True, we are now operating in a knowledge economy. That is, an economy where the central source of value is knowledge: a world where the one who has the most knowledge and produces the most number of innovations will be the winner of the day. However, I find it naïve to think that a country such as the Philippines should adopt a strong R&D position as its main strategy. An effective R&D strategy requires a lot of resources to be successful. Aside from that, R&D is but a small part in the whole process of innovation. Does the Philippines have the necessary resources to fund such a costly strategy? I don’t have any data on that, but I would be surprised if it did.
Don’t get me wrong. I’m not saying the Philippines should just give up in the race to get ahead. Certainly not! While I’ve been constantly disappointed by my country, I’ve not yet lost my sense of patriotism. All I am saying is that we should realise that knowledge generation is not monopolised by R&D. Knowledge is richer, more relevant, and perhaps even significantly cheaper when it is obtained from business relationships, be it relationships with suppliers, customers, and even competitors. In the Global CEO study conducted by IBM in 2006, they found that a great majority of the organisations they surveyed considered business relationships as the most important source of innovation than internal R&D.

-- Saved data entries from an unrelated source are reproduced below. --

crystal	symmetry	system	method	remark	result
Si3N4	-	recoiling Si atom, β-Si3N4 structure, bonded to 4 N, 182-atom cell at 0 K, kicked along [-0.23 -0.31 0.54 1], 41° from pointing at a bonded neighbour, on a line that passes 0.8 Å from the N atom 3.8 Å ahead	r2SCAN molecular dynamics	-	greatest kinetic energy of any other atom (after a recoil of 11.9 eV) 1.7 eV; greatest kinetic energy of any other atom (after a recoil of 14.3 eV) 2.0 eV; greatest kinetic energy of any other atom (after a recoil of 17.2 eV) 2.3 eV; greatest kinetic energy of any other atom (after a recoil of 20.6 eV) 3.0 eV; greatest kinetic energy of any other atom (after a recoil of 24.8 eV) 3.6 eV; greatest kinetic energy of any other atom (after a recoil of 29.7 eV) 4.1 eV
SiC	P6$_{3}$mc, no. 186	He_i at the (0001) double Shockley stacking fault (2SSF) of type (6,2), charge state 0 in 4H, measured from its energetically preferred site in the bulk crystal, Zhdanov numbers listed towards the Si-terminated face	HSE06 on r2SCAN geometries (VASP)	not checked against measurements	site energy (0.3 Å from the fault's middle towards the anion face, beside 4 Si) 0.559 eV
amorphous phase of In-Ga-Zn-O with 4:2:3 cation stoichiometry	-	O atom (bonded to 2 In and 1 Ga; 3.23 Å from the defect) at an O vacancy holding one H (charge +1; as H on metal; the missing O was bonded to 2 In and 1 Ga; nearest metals Ga at 1.7 Å, In at 2.2 Å, In at 2.3 Å, Zn at 2.7 Å and Zn at 3.5 Å)	r2SCAN meta-GGA	such values missed their lab check; a learned potential made the glass	quadrupole coupling C_Q of ¹⁷O 5.42 MHz; field-gradient asymmetry η 0.29
gaseous MgBr2	-	-	PBE0-D3(BJ)	-	dipole moment 0.00 D; HOMO energy -8.43 eV; computed HOMO-LUMO gap 6.54 eV; zero-point energy 5.4 kJ/mol; standard entropy at 298 K 292 J/(mol K); harmonic wavenumber of the strongest infrared band 527 cm-1
amorphous SiO$_{2}$ with 4.1 OH/nm²	-	diethyl disulfide adsorbed, at a gas pressure of 10 Pa, in a 1.45 nm² simulation cell	transition-state theory on HSE06-D3(BJ)//r2SCAN+rVV10	not checked against measurements; one patch of a glass that a learned potential made; the slab has a lower form	log10 of the equilibrium fractional coverage by the intact molecule, ignoring reactions (250 °C) -2.2
AlSb	F$\bar{4}$3m, no. 216	intrinsic SF on (111), stretched by 3% perpendicular to the plane, with the work term for that constant stress included, periodic images 51 Å apart	HSE06 on r2SCAN geometries	not checked against measurements	computed band gap narrowing 0.023 eV; valence band edge relative to the perfect crystal's 0.023 eV; conduction band edge relative to the perfect crystal's 0.000 eV; computed band gap without the fault 1.674 eV
XeF$_{2}$ on AlN(0001) with 75% of top Al sites capped by NH$_{2}$ and 25% by NH$_{3}$	-	molecular adsorption, coverage 1.00 nm⁻²	r2SCAN+rVV10	not checked against measurements; the slab has an unscreened polarization field; at best metastable, as a reacted form is lower in r2SCAN+rVV10	adsorption energy (negative if bound) -0.33 eV
clean Si(001)-2x1, rebonded SB-stepped	-	reaction SiH3Cl(g) → SiH2Cl* + H* (dissociative adsorption) at the two atoms of the upper terrace's last dimer (bare Si and bare Si), slab model with a 4.73 nm² lateral cell	r2SCAN+rVV10	the steps were kept buckled, though a level form with spins is lower in some methods	length of the new Si-Si bond in the product 2.33 Å; length of the new H-Si bond in the product 1.49 Å
gas-phase dissociative electron attachment e⁻ + PHMe2 → PMe2 + H⁻	-	-	B2GP-PLYP-D3(BJ)//ωB97X-D3(BJ)	not checked against measurements	thermochemical threshold energy at 0 K 2.77 eV
MoOI$_{3}$* on Si-precovered Mo(110), 14.3 Si nm⁻²	-	slab area 1.12 × 10⁻¹⁴ cm² per cell	rev-vdW-DF2	this method missed its lab check on clean surfaces	adsorption energy (negative if bound) -3.16 eV
single gas-phase pair of neutral K and Mn atoms	-	lowest electronic state found, head-on collision, vs. center-of-mass energy	scalar-relativistic MP2	not checked against measurements	distance of closest approach (at 1 eV) 2.603 Å; distance of closest approach (at 10 eV) 1.515 Å; distance of closest approach (at 30 eV) 1.207 Å; distance of closest approach (at 100 eV) 0.915 Å; distance of closest approach (at 300 eV) 0.696 Å; distance of closest approach (at 1000 eV) 0.4871 Å
wurtzite GaN with 8.33% In on the cation sublattice	-	(0001) film, +2% epitaxial strain, one Ga$_{44}$In$_{4}$N$_{48}$ SQS supercell	r2SCAN+rVV10	this method missed its lab check	optical permittivity perpendicular to c 5.75; optical permittivity along c 5.76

That probably shouldn’t be taken to mean that R&D is irrelevant nowadays. More likely, it should be interpreted to mean that while R&D is still relevant especially in providing new technological advantages to organisations, business relationships are better at providing incremental innovations that it can profit from at a sooner time and with less resources. In short, before the Philippines thinks about using the big guns (i.e. R&D) of the knowledge economy, we should probably think about increasing our capabilities/capacities first.
Using the basics (i.e. strong, healthy business relationships) can help us do that.